JeffBezanson commented 7 years ago

I certainly hope it doesn't involve making lots of "defensive copies".

JaredCrean2 commented 7 years ago

For example, if I have an array of mutable types and I call sort on it, does the returned array point to the same objects as the input array, or does it copy the objects and make the returned array point to them?

stevengj commented 7 years ago

The same objects. I'm pretty sure all our collection sorting, getindex, filtering, searching, etc. methods follow this rule, no?

StefanKarpinski commented 7 years ago

I don't think there's any lack of clarity or consistency on that point – it's always the same objects.

StefanKarpinski commented 7 years ago

In fact, I think the only standard function where that's not the case is deepcopy where the whole point is that you get all new objects.

JaredCrean2 commented 7 years ago

Is that documented somewhere?

StefanKarpinski commented 7 years ago

No – we could but I'm not sure where it would be best to document it. Why would functions make copies unnecessarily? Where did you get the impression that they might?

o314 commented 7 years ago

Hello. I have not seen i believe any remarks about data serialization.

Soon or later julia programs will be written and run publicly, data will start to stratify sometimes, for years. Data serialization eg. the chain : object to bytes driven by type (maybe over json or ...) has to be built to be time resilient. Thinking about semantic versioning and web api may count too.

Could we expect the serialization for user data to stay close to https://github.com/JuliaLang/julia/blob/v0.5.1/base/serialize.jl ?

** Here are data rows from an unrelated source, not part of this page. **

{"compound": "AgMg(110) on BaF2(111) (fluorite structure)", "method": "ML-r2SCAN+rVV10", "remark": "this method failed a lab check", "reversible work per unit area to separate the interface into two free surfaces [J m-2]": 0.6}
{"compound": "ordered MgTe0.125Se0.75S0.125", "space_group": "No. 10", "method": "ML-r2SCAN+rVV10", "effective hole mass [m0]": 0.8}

Learned estimates of DFT results for real and hypothetical materials.

junction between LaIn₀.₂₅Sc₀.₇₅O₃ and Na₀.₅K₀.₅TaO₃, coherently strained to (001)-oriented PbSnO₃ / an ML model of a dielectric-dependent hybrid + spin-orbit coupling (remark: this method failed a lab check) / electron barrier from the first layer into the second -2.64 eV
junction between β-In₀.₂₅Al₀.₇₅GaO₃ and β-AlGa₀.₅Lu₀.₅O₃, coherently strained to (2̄01)-oriented β-Al₀.₅In₀.₂₅Ga₁.₂₅O₃ / an ML model of a dielectric-dependent hybrid + spin-orbit coupling (remark: this method failed a lab check) / electron barrier from the first layer into the second 0.71 eV
junction between β-Ga₁.₅In₀.₅O₃ and β-Ga₁.₂₅Al₀.₇₅O₃, coherently strained to (010)-oriented β-Ga₂O₃ / an ML model of a dielectric-dependent hybrid + spin-orbit coupling (remark: this method failed a lab check) / electron barrier from the first layer into the second 1.27 eV
junction between PbHfO₃ and KTaO₃, coherently strained to (001)-oriented AgNbO₃ / an ML model of a dielectric-dependent hybrid + spin-orbit coupling (remark: this method failed a lab check) / electron barrier from the first layer into the second -0.34 eV
junction between PbTiO₃ and Ca₀.₅Ba₀.₅TiO₃, coherently strained to (001)-oriented AgNbO₃ / an ML model of a dielectric-dependent hybrid + spin-orbit coupling (remark: this method failed a lab check) / electron barrier from the first layer into the second 0.00 eV
junction between KNbO₃ and BaGe₀.₇₅Hf₀.₂₅O₃, coherently strained to (001)-oriented NdScO₃ / an ML model of a dielectric-dependent hybrid + spin-orbit coupling (remark: this method failed a lab check) / electron barrier from the first layer into the second 0.58 eV
junction between AgNbO₃ and Ba₀.₅Pb₀.₅Hf₀.₂₅Ti₀.₇₅O₃, coherently strained to (001)-oriented CaTiO₃ / an ML model of a dielectric-dependent hybrid + spin-orbit coupling (remark: this method failed a lab check) / electron barrier from the first layer into the second 0.45 eV
β-AlIn0.25Ga0.75O3/β-Ga2O3 on β-AlIn0.5Ga0.5O3(−201) / an ML model of a dielectric-dependent hybrid + spin-orbit coupling (remark: this method failed a lab check) / electron barrier from the first layer into the second -0.65 eV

ML estimates (not first-principles results)

ML-r2SCAN gives La2SF4 in P42/mnm (300 K) a lattice contribution to thermal conductivity in the isotopically pure limit of 3.16 W/(m·K).

ML-r2SCAN predicts that CoHgSeS in R3m has an isotope-pure κ_ph at T = 300 K, averaged over directions (BTE, r2SCAN) of 2.08 W/(m·K).

ML-r2SCAN gives CuLa5S8 in F222 an isotope-pure κ_ph at T = 300 K, averaged over directions (BTE, r2SCAN) of 1.41 W/(m·K).

ML-r2SCAN predicts that Y2SiO5 in P21/c has an isotope-pure κ_ph at T = 300 K, averaged over directions (BTE, r2SCAN) of 3.00 W/(m·K).

ML-r²SCAN+rVV10 predicts that CaSr2P2 in Cmc21 (300 K) has a lattice contribution to thermal conductivity in the isotopically pure limit of 2.08 W/(m·K).

ML-r²SCAN+rVV10 gives AlS2H2Cl in Pnma (300 K) a lattice contribution to thermal conductivity in the isotopically pure limit of 3.5 W/(m·K).

ML-r2SCAN gives Ti2Li2Ge2O9 in P-3c1 (300 K) a lattice contribution to thermal conductivity in the isotopically pure limit of 4.5 W/(m·K).

ML-r²SCAN+rVV10 gives ZrZnBa2S5 in Cmc21 (300 K) a lattice contribution to thermal conductivity in the isotopically pure limit of 1.85 W/(m·K).

ML-r²SCAN+rVV10 gives AgCaSF in Pcca (300 K) a lattice contribution to thermal conductivity in the isotopically pure limit of 1.27 W/(m·K).

ML-r2SCAN gives Ta2Cd3O8 in Cmmm (300 K) a lattice contribution to thermal conductivity in the isotopically pure limit of 4.3 W/(m·K).

ML-r2SCAN predicts that PtSiO4 in P-3 (300 K) has a lattice contribution to thermal conductivity in the isotopically pure limit of 51 W/(m·K).

ML-r2SCAN gives HfFeCuS4 in Pnma (300 K) a lattice contribution to thermal conductivity in the isotopically pure limit of 2.79 W/(m·K).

Task: estimate the ML-DFT (r2SCAN) result for LuAl$_{4}$Ag$_{9}$Sn$_{3}$ (P2/m) (remark: without LO-TO splitting).
Answer: highest Γ-point phonon frequency 277 1/cm

Task: estimate the ML-r2SCANh result for MgCdIn$_{4}$Ge$_{2}$N$_{8}$ (Pm).
Answer: ε$_{∞}$ 5.9

Q: What does ML-DFT (r2SCAN) give for YMn2Po3S10 (P-1, no. 2)?
A: The predicted E$_{gap}$ is 0.0 eV.

Q: What does ML-DFT (r2SCAN) give for Bi2TeSe2 (R-3m) (at 300 K)?
A: The lattice thermal conductivity without isotope scattering is 1.6 W/m·K.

JaredCrean2 commented 7 years ago

Why would functions make copies unnecessarily? Where did you get the impression that they might?

I don't know whether they do or not. As far as I can tell, the behavior is undefined. From @JeffBezanson 's comment, there are people who advocate making defensive copies, which he opposes. So the documentation should address the question of defensive copies somewhere.

You seem to be implying some kind of least-action principle, but depending on the details of the algorithm, what is the "least-action" gets ambiguous. In order to get consistency across the API, I think more specific guidance is required.

StefanKarpinski commented 7 years ago

@o314: this is an API consistency review issue, I'm not sure how serialization relates.

StefanKarpinski commented 7 years ago

@JaredCrean2: whether the top-level object is copied or not does certainly need to be documented. What I'm saying is that deeper objects are never copied, except by deepcopy (obviously).

andreasnoack commented 7 years ago

What I'm saying is that deeper objects are never copied, except by deepcopy (obviously).

There was a recent discussion about this in the context of copy for some of the array wrappers, e.g. SubArray and SparseMatrixCSC but also Symmetric, LowerTriangular. It seems to me that under the above mentioned policy, copy would be a noop for such wrapper types. Is the policy you mention the right level of abstraction here? E.g. I think it implies that if Arrays were implemented in Julia (wrapping a buffer), the behavior of copy on Arrays should then change to a noop.